Deploying from your own terminal
The GitHub Action is just a wrapper. You can run the exact same pipeline from any
terminal with tcli:
tcli deploy --remote \
--repo-url https://github.com/tabbify-io/quickstart \
--ref main \
--clone-token "$GITHUB_TOKEN"
tcli reads TABBIFY_TOKEN for the node bearer auth and posts to
https://api.tabbify.io/v1/deploy by default.

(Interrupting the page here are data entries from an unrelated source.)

Relaxed structures from a DFT study of these cases:
- Cu in place of one Ir atom 0.6 Å below the Si-terminated IrSi(011) surface; axes b < a < c
- Cu in place of one Ir atom 0.8 Å below the Si-terminated IrSi(011) surface; axes b < a < c
- Cu in place of one Ir atom 3.5 Å below the Si-terminated IrSi(011) surface; axes b < a < c

They can include metastable forms, forms that only their symmetry keeps from distorting, and reference structures, such as a clean host or a free molecule. Many lattices were held, and may come from another functional. Learned potentials proposed many of the starting structures, and made any amorphous part.

A slab (1 Cu, 31 Ir and 32 Si atoms), relaxed in rev-vdW-DF2 with the first 20 atoms held:
64
Lattice="9.0045 0 0 -2.1388 8.7468 0 0 0 24.1" pbc="T T F"
Si 1.628 0.965 5.5
Si 7.384 2.563 5.5
Si 5.061 5.339 5.5
Si 1.812 6.936 5.5
Ir 3.87 0.513 6.288
Ir 8.356 0.492 6.288
Ir 2.784 4.865 6.288
Ir 7.303 4.887 6.288
Ir 0.675 2.987 6.55
Ir 5.194 3.008 6.55
Ir -0.377 7.381 6.55
Ir 4.108 7.36 6.55
Si 6.166 0.937 7.338
Si 2.918 2.535 7.338
Si 0.594 5.311 7.338
Si 6.351 6.908 7.338
Si 2.835 0.018 8.418
Si 8.591 1.615 8.418
Si 6.268 4.391 8.418
Si 3.02 5.989 8.418
Ir -0.493 3.93 9.217
Ir 3.999 3.919 9.216
Ir -1.569 8.292 9.226
Ir 2.941 8.303 9.217
Ir 1.891 2.034 9.456
Ir 6.409 2.052 9.469
Ir 0.843 6.42 9.461
Ir 5.324 6.409 9.453
Si 4.14 1.578 10.27
Si 1.812 4.346 10.28
Si -1.426 5.954 10.272
Si 5.244 8.722 10.279
Si 4.298 4.991 11.345
Si 0.859 0.608 11.359
Si 7.543 3.396 11.354
Si 1.978 7.762 11.352
Ir 0.761 2.919 12.199
Ir 5.265 2.934 12.207
Ir -0.287 7.289 12.194
Ir 4.212 7.297 12.184
Ir 3.173 1.029 12.392
Ir 7.67 1.047 12.401
Ir 2.111 5.404 12.421
Ir 6.602 5.419 12.384
Si 3.056 3.329 13.146
Si 5.407 0.595 13.202
Si -0.171 4.972 13.215
Si 6.508 7.732 13.198
Si 5.63 4.028 14.335
Si 3.205 6.73 14.319
Si 0.026 8.429 14.347
Si -0.214 2.349 14.36
Ir 2.187 2.095 15.039
Ir 5.494 6.312 15.035
Ir 6.51 1.879 15.096
Ir 0.979 6.213 15.085
Ir 4.392 0.024 15.264
Ir 8.95 0.092 15.276
Ir 7.825 4.413 15.291
Cu 3.375 4.549 15.303
Si 4.354 2.323 15.938
Si 1.058 3.98 15.895
Si -1.226 6.764 15.865
Si 4.503 8.312 15.882

A slab (1 Cu, 31 Ir and 32 Si atoms), relaxed in rev-vdW-DF2 with the first 20 atoms held:
64
Lattice="9.0045 0 0 -2.1388 8.7468 0 0 0 24.1" pbc="T T F"
Si 1.628 0.965 5.5
Si 7.384 2.563 5.5
Si 5.061 5.339 5.5
Si 1.812 6.936 5.5
Ir 3.87 0.513 6.288
Ir 8.356 0.492 6.288
Ir 2.784 4.865 6.288
Ir 7.303 4.887 6.288
Ir 0.675 2.987 6.55
Ir 5.194 3.008 6.55
Ir -0.377 7.381 6.55
Ir 4.108 7.36 6.55
Si 6.166 0.937 7.338
Si 2.918 2.535 7.338
Si 0.594 5.311 7.338
Si 6.351 6.908 7.338
Si 2.835 0.018 8.418
Si 8.591 1.615 8.418
Si 6.268 4.391 8.418
Si 3.02 5.989 8.418
Ir -0.484 3.929 9.229
Ir 3.997 3.919 9.241
Ir -1.571 8.287 9.219
Ir 2.953 8.301 9.239
Ir 6.403 2.065 9.447
Ir 5.329 6.401 9.449
Ir 1.895 2.028 9.453
Ir 0.837 6.428 9.468
Si -1.435 5.96 10.246
Si 4.143 1.587 10.252
Si 1.81 4.352 10.262
Si 5.249 8.732 10.251
Si 0.812 0.637 11.346
Si 7.476 3.425 11.34
Si 4.244 5.015 11.365
Si 1.9 7.794 11.351
Ir 0.717 2.974 12.098
Ir 4.146 7.35 12.093
Ir 5.232 2.963 12.192
Ir -0.347 7.331 12.185
Ir 3.108 1.092 12.346
Ir 7.636 1.081 12.366
Ir 2.036 5.472 12.404
Ir 6.532 5.471 12.352
Si -0.238 4.987 13.13
Si 5.359 0.626 13.158
Si 3.003 3.382 13.195
Si 6.437 7.765 13.2
Si -0.186 2.389 14.298
Si 5.635 4.074 14.339
Si 3.246 6.764 14.296
Si 0.045 8.4 14.319
Ir 6.535 1.915 15.014
Ir 2.121 1.953 15.085
Cu 1.023 6.299 15.1
Ir 5.531 6.351 15.095
Ir 4.396 0.039 15.239
Ir 3.321 4.524 15.244
Ir 8.958 0.115 15.278
Ir -1.062 4.525 15.291
Si 4.353 2.433 15.834
Si 4.51 8.376 15.849
Si 1.103 3.915 15.896
Si -1.278 6.789 15.904

A slab (1 Cu, 31 Ir and 32 Si atoms), relaxed in rev-vdW-DF2 with the first 20 atoms held:
64
Lattice="9.0045 0 0 -2.1388 8.7468 0 0 0 24.1" pbc="T T F"
Si 1.628 0.965 5.5
Si 7.384 2.563 5.5
Si 5.061 5.339 5.5
Si 1.812 6.936 5.5
Ir 3.87 0.513 6.288
Ir 8.356 0.492 6.288
Ir 2.784 4.865 6.288
Ir 7.303 4.887 6.288
Ir 0.675 2.987 6.55
Ir 5.194 3.008 6.55
Ir -0.377 7.381 6.55
Ir 4.108 7.36 6.55
Si 6.166 0.937 7.338
Si 2.918 2.535 7.338
Si 0.594 5.311 7.338
Si 6.351 6.908 7.338
Si 2.835 0.018 8.418
Si 8.591 1.615 8.418
Si 6.268 4.391 8.418
Si 3.02 5.989 8.418
Ir -0.487 3.929 9.204
Ir 4.01 3.925 9.249
Ir -1.563 8.281 9.225
Ir 2.923 8.319 9.244
Ir 1.898 2.038 9.473
Ir 6.425 2.043 9.451
Ir 0.842 6.416 9.458
Ir 5.315 6.419 9.465
Si 4.148 1.605 10.243
Si 1.798 4.342 10.295
Si -1.427 5.942 10.257
Si 5.248 8.725 10.274
Si 0.847 0.634 11.334
Si 1.999 7.695 11.347
Si 7.577 3.39 11.354
Si 4.285 5.026 11.368
Ir 5.206 2.858 12.099
Ir -0.259 7.383 12.145
Ir 0.837 2.893 12.238
Ir 4.208 7.324 12.261
Cu 3.121 1.046 12.426
Ir 7.669 1.081 12.38
Ir 2.084 5.443 12.415
Ir 6.623 5.405 12.372
Si 3.093 3.372 13.182
Si -0.172 4.963 13.246
Si 6.537 7.75 13.185
Si 5.466 0.671 13.278
Si 5.647 3.947 14.32
Si -0.196 2.306 14.382
Si 3.219 6.688 14.397
Si 0.05 8.315 14.359
Ir 2.144 1.914 14.947
Ir 5.561 6.297 14.984
Ir 0.979 6.187 15.127
Ir 6.572 1.821 15.172
Ir 4.397 0.007 15.286
Ir 8.985 0.037 15.285
Ir 3.42 4.418 15.269
Ir 7.857 4.352 15.327
Si 4.363 2.346 15.873
Si 1.133 3.897 15.865
Si -1.216 6.701 15.891
Si 4.551 8.275 15.871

Or hit the endpoint directly with
your Tabbify API token:
curl -X POST -H "Authorization: Bearer $TABBIFY_TOKEN" \
https://api.tabbify.io/v1/deploy \
-d '{"repo_url":"https://github.com/tabbify-io/quickstart",
"git_ref":"main","tenant":"tabbify",
"app_uuid":"0191e7c2-1111-7222-8333-444455556666",
"clone_token":"<github-token>",
"manifest_toml":"[app]\nname=\"quickstart\"\n[build]\nkind=\"docker\"\n[runtime]\nport=8080\n[routes]\ndynamic_prefixes=[\"/\"]\n",
"targets":[{"supervisor":"thinkpad"}]}'
manifest_toml carries your raw tabbify.toml so the node applies [runtime]
(including port) and [routes] on spawn. Omit it and the app gets the
defaults (port 8080) — fine for an 8080 image, a crash-loop for anything else.
tcli deploy sends this for you; only a hand-rolled curl needs it explicit.
Per-target failures are collected into results and do not fail the call —
partial deploys are reported honestly. Only a build error, an unresolvable
builder or target, a capability mismatch, or a missing registry is fatal. See
the registry for the artifact store and auth for
how tokens are issued.
Where it lands: the runner
The pipeline terminates at a runner. supervisord is pure control plane: it
spawns a detached tabbify-runner, waits for its control socket to go healthy,
and hands back the app_ula. Because runners are detached, killing the
supervisor never kills the workload — a restart re-adopts living runners with no
blip. The address is metadata-free: derive_app_ula(uuid) is host-independent,
so an app keeps its ULA when it migrates between supervisors.
You can inspect the live mesh from the node:
curl -H "Authorization: Bearer $TABBIFY_TOKEN" \
https://api.tabbify.io/v1/topology
That topology view is for visibility only — addressing is always the UUID hash.
A supervisor also exposes POST /v1/apps/{uuid}/start for advanced or manual
control, but in the normal GitHub Actions flow the deploy pipeline starts runners
on the target supervisors for you; you never call it by hand.
Status: the full pipeline is verified live on AWS — git push →
GitHub Actions → tcli deploy --remote → /v1/deploy → builder supervisor →
mesh registry → Firecracker runner, reachable at https://app.tabbify.io/app/<uuid>/.
See the runtime for the runner lifecycle, routing
for the address scheme, and the CLI reference for tcli.